EXPLOITING DECENTRALIZED MULTI-AGENT COORDINATION FOR LARGE-SCALE MACHINE LEARNING PROBLEMS
COM2 Level 4
Executive Classroom, COM2-04-02
closeAbstract:
Nowadays, the scale of machine learning problems becomes much larger than before. It raises a huge demand in distributed perception and distributed computation. A multi-agent system provides exceptional scalability for problems like active sensing and data fusion. However, many rich characteristics of large-scale machine learning problems have not been addressed yet such as large input domain, nonstationarity, and high dimensionality. This thesis identifies the challenges related to these characteristics from multi-agent perspective. By exploiting the correlation structure of data in large-scale problems, we propose multi-agent coordination schemes that can improve the scalability of the machine learning models while preserving the computation accuracy. To elaborate, the machine learning problems we are solving with multi-agent coordination techniques are:
(a) Gaussian process regression. To perform distributed regression on a large-scale environmental phenomenon, data compression is often required due to the communication costs. Currently, decentralized data fusion methods encapsulate the data into local summaries based on a fixed support set. However in a large-scale field, this fixed support set, acting as a centralized component in the decentralized system, cannot approximate the correlation structure of the entire phenomenon well. It leads to evident losses in data summarization. Consequently, the regression performance will be significantly reduced.
In order to approximate the correlation structure accurately, we propose an agent-centric support set to allow every agent in the data fusion system to choose a possibly different support set and dynamically switch to another one during execution for encapsulating its own data into a local summary which, perhaps surprisingly, can still be assimilated with the other agents' local summaries into a globally consistent summary. Together with an information sharing mechanism we designed, the new decentralized data fusion methods with agent-centric support set can be applied to regression problems on a much larger environmental phenomenon with high performance.
(b) Active learning. In the context of environmental sensing, active learning/active sensing is a process of taking observations to minimize the uncertainty in an environmental field. The uncertainty is quantified based on the correlation structure of the phenomenon which is traditionally assumed to be stationary for computational sake. In a large-scale environmental field, this stationary assumption is often violated. Therefore, existing active sensing algorithms perform sub-optimally for a nonstationary environmental phenomenon.

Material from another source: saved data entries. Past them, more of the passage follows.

At the r²SCAN+rVV10 level, monoclinic PbP [C2/m] (remark: without LO-TO splitting) shows a highest phonon wavenumber at q = 0 (without LO–TO splitting) of 466 cm-1.
At the GGA-PBEsol level, 8H-ZnS [P63mc] (at 6 gigapascals) (remark: without LO-TO splitting) shows a highest phonon wavenumber at q = 0 (without LO–TO splitting) of 369 cm-1. When ZnS (F-43m) at ambient pressure is measured, the highest zone-centre phonon is 277 cm⁻¹ (Raman scattering at room temperature).
At the PET-OMat-S (machine-learned potential) level, cubic Ta2WTi [Fm-3m] (remark: without LO-TO splitting) shows a highest phonon wavenumber at q = 0 (without LO–TO splitting) of 216 cm-1.
At the MACE-MPA-0+D3(BJ) (machine-learned potential) level, K2Cu2SSe [Amm2] (remark: without LO-TO splitting) shows a highest phonon wavenumber at q = 0 (without LO–TO splitting) of 413 cm-1.
According to optB88-vdW, galena (PbS) [Fm-3m] (under uniaxial strain of +1% in the [110] direction, other dimensions fixed) (remark: without LO-TO splitting) has a highest phonon wavenumber at q = 0 (without LO–TO splitting) of 37 cm-1. When unstrained PbS (Fm-3m) is measured, the highest zone-centre phonon is 65.04 cm⁻¹ (300 K, zone-centre TO phonon).
According to HSE, cubic W2CrFe [Fm-3m] (remark: without LO-TO splitting) has a highest phonon wavenumber at q = 0 (without LO–TO splitting) of 285 cm-1.
At the r²SCAN level, Mg2ZrN2 [P-3m1] (remark: without LO-TO splitting) shows a highest phonon wavenumber at q = 0 (without LO–TO splitting) of 490 cm-1.
According to GGA-PBEsol, tetragonal TbFe2B2 [I4/mmm] (remark: without LO-TO splitting) has a highest phonon wavenumber at q = 0 (without LO–TO splitting) of 616 cm-1.
At the CHGNet 0.3.0 (machine-learned potential) level, WC-type ZrTe (under uniaxial strain of -0.75% in the [11-20] direction) (remark: doubtful: it relaxed to a cell whose proportions differ from the given one's by over 8%; without LO-TO splitting) shows a highest phonon wavenumber at q = 0 (without LO–TO splitting) of 153 cm-1.
According to PET-MAD-S 1.6 (machine-learned potential), trigonal LaRhPoO6 [P312] (remark: without LO-TO splitting) has a highest phonon wavenumber at q = 0 (without LO–TO splitting) of 630 cm-1.
At the HSE level, orthorhombic Ba2Ir2RhAuB4 [C222] (remark: without LO-TO splitting) shows a highest phonon wavenumber at q = 0 (without LO–TO splitting) of 660 cm-1.
According to WC, tetragonal AgZn2BO4 [I-42m] (remark: without LO-TO splitting) has a highest phonon wavenumber at q = 0 (without LO–TO splitting) of 887 cm-1.
According to MACE-MPA-0+D3(BJ) (machine-learned potential), rhombohedral RbK4AuBi2 [R-3m] (remark: without LO-TO splitting) has a highest phonon wavenumber at q = 0 (without LO–TO splitting) of 148 cm-1.
According to r²SCAN, rhombohedral K2CdGeCl6 [R3] (remark: without LO-TO splitting) has a highest phonon wavenumber at q = 0 (without LO–TO splitting) of 268 cm-1.
At the PET-OMat-S (machine-learned potential) level, trigonal ordered ZnS0.25Se0.75 [P3m1] (at 6 gigapascals) (remark: without LO-TO splitting) shows a highest phonon wavenumber at q = 0 (without LO–TO splitting) of 335 cm-1.
At the r²SCAN level, tetragonal AlGaS5 [I-4] (remark: without LO-TO splitting) shows a highest phonon wavenumber at q = 0 (without LO–TO splitting) of 480 cm-1.
According to r²SCAN, monoclinic ordered CuGaS0.5Te1.5 [C2] (under biaxial strain of +2% in the (001) plane, other dimensions fixed) (remark: without LO-TO splitting) has a highest phonon wavenumber at q = 0 (without LO–TO splitting) of 276 cm-1.
According to MACE-MPA-0 (machine-learned potential), orthorhombic LaLuO3 [Pnma] (remark: without LO-TO splitting) has a highest phonon wavenumber at q = 0 (without LO–TO splitting) of 602 cm-1.
According to DFT-LDA, hexagonal ordered RbAgSe0.5Te0.5 [P-6m2] (-2% (10-10) biaxial strain) (remark: without LO-TO splitting) has a highest phonon wavenumber at q = 0 (without LO–TO splitting) of 185 cm-1.
According to GFN1-xTB (tight binding), hexagonal WTiS2Se2 [P-6m2] (remark: without LO-TO splitting) has a highest phonon wavenumber at q = 0 (without LO–TO splitting) of 435 cm-1.
According to PET-OMat-S (machine-learned potential), V3Zn [P4/mmm] (remark: without LO-TO splitting) has a highest phonon wavenumber at q = 0 (without LO–TO splitting) of 301 cm-1.
According to PET-OMAD-S (machine-learned potential), trigonal In2Al4P3As3 [P3m1] (remark: without LO-TO splitting) has a highest phonon wavenumber at q = 0 (without LO–TO splitting) of 441 cm-1.
According to PBEsol+D4+SOC, tetragonal Sr2SeF2 [I4/mmm] (remark: without LO-TO splitting) has a highest phonon wavenumber at q = 0 (without LO–TO splitting) of 321 cm-1.
According to PET-MAD-S 1.6 (machine-learned potential), RhPdCuAl [F-43m] (at 3 GPa) (remark: without LO-TO splitting) has a highest phonon wavenumber at q = 0 (without LO–TO splitting) of 291 cm-1.
At the PET-MAD-S 1.6+D3(BJ) (machine-learned potential) level, monoclinic ScInTe3 [P21/m] (remark: without LO-TO splitting) shows a highest phonon wavenumber at q = 0 (without LO–TO splitting) of 248 cm-1.
At the GGA-PBEsol level, trigonal ordered Zr0.5Ti0.5As [P-3m1] (remark: without LO-TO splitting) shows a highest phonon wavenumber at q = 0 (without LO–TO splitting) of 256 cm-1.
According to r²SCAN+D3(BJ)-ATM, CsIrSe2 [P-3m1] (remark: without LO-TO splitting) has a highest phonon wavenumber at q = 0 (without LO–TO splitting) of 212 cm-1.
According to r²SCAN, tetragonal GeSi2 [I-4m2] (-1% (001) biaxial strain) (remark: without LO-TO splitting) has a highest phonon wavenumber at q = 0 (without LO–TO splitting) of 494 cm-1.
At the DFT-LDA level, tetragonal Ag2GaSn [P4/mmm] (remark: without LO-TO splitting) shows a highest phonon wavenumber at q = 0 (without LO–TO splitting) of 146 cm-1.
At the PET-OMat-S (machine-learned potential) level, cubic BaFeO3 [Pm-3m] (remark: without LO-TO splitting) shows a highest phonon wavenumber at q = 0 (without LO–TO splitting) of 425 cm-1.
At the MACE-MPA-0 (machine-learned potential) level, cubic WSe3 [Im-3] (-3% (001) biaxial strain) (remark: without LO-TO splitting) shows a highest phonon wavenumber at q = 0 (without LO–TO splitting) of 250 cm-1.
According to AM05, NiAs-type AlAs [P63/mmc] (+2% uniaxial strain along [0001]) (remark: without LO-TO splitting) has a highest phonon wavenumber at q = 0 (without LO–TO splitting) of 356 cm-1. Experiment gives unstrained AlAs (zinc blende, F-43m) a highest zone-centre phonon of 363 cm⁻¹ (Raman).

To the best of our knowledge, our decentralized multi-robot active sensing (DEC-MAS) algorithm is the first work to address nonstationarity issue in the context of active sensing. The uncertainty in the phenomenon is quantified based on the nonstationary correlation structure estimated by Dirichlet process mixture of Gaussian processes (DPM-GPs). Further, our DEC-MAS algorithm can efficiently coordinate the exploration of multiple robots to automatically trade-off between learning the unknown, nonstationary correlation structure and minimizing the uncertainty of the environmental phenomenon. It enables multi-agent active sensing techniques to be applied to a large-scale nonstationary environmental phenomenon.
(c) Bayesian optimization. Optimizing an unknown objective function is challenging for traditional optimization methods. Alternatively, in this situation, people use Bayesian optimization which is a modern optimization technique that can optimize a function by only utilizing the observation information (input and output values) collected through simulations. When the input dimension of the function is low, a few simulated observations can generate good result already. However, for high dimensional function, a huge number of observations are required which is impractical when the simulation consumes lots of time and resources.
Fortunately, many high dimensional problems have sparse correlation structure. Our ANOVA-DCOP work can decompose the correlation structure in the original high-dimensional problem into many correlation structures of subsets of dimensions based on ANOVA kernel function. It significantly reduces the size of input space into a collection of lower-dimensional subspaces. Additionally, we reformulate the Bayesian optimization problem as a decentralized constrained optimization problem (DCOP) that can be efficiently solved by multi-agent coordination techniques so that it can scale up to problems with hundreds of dimensions.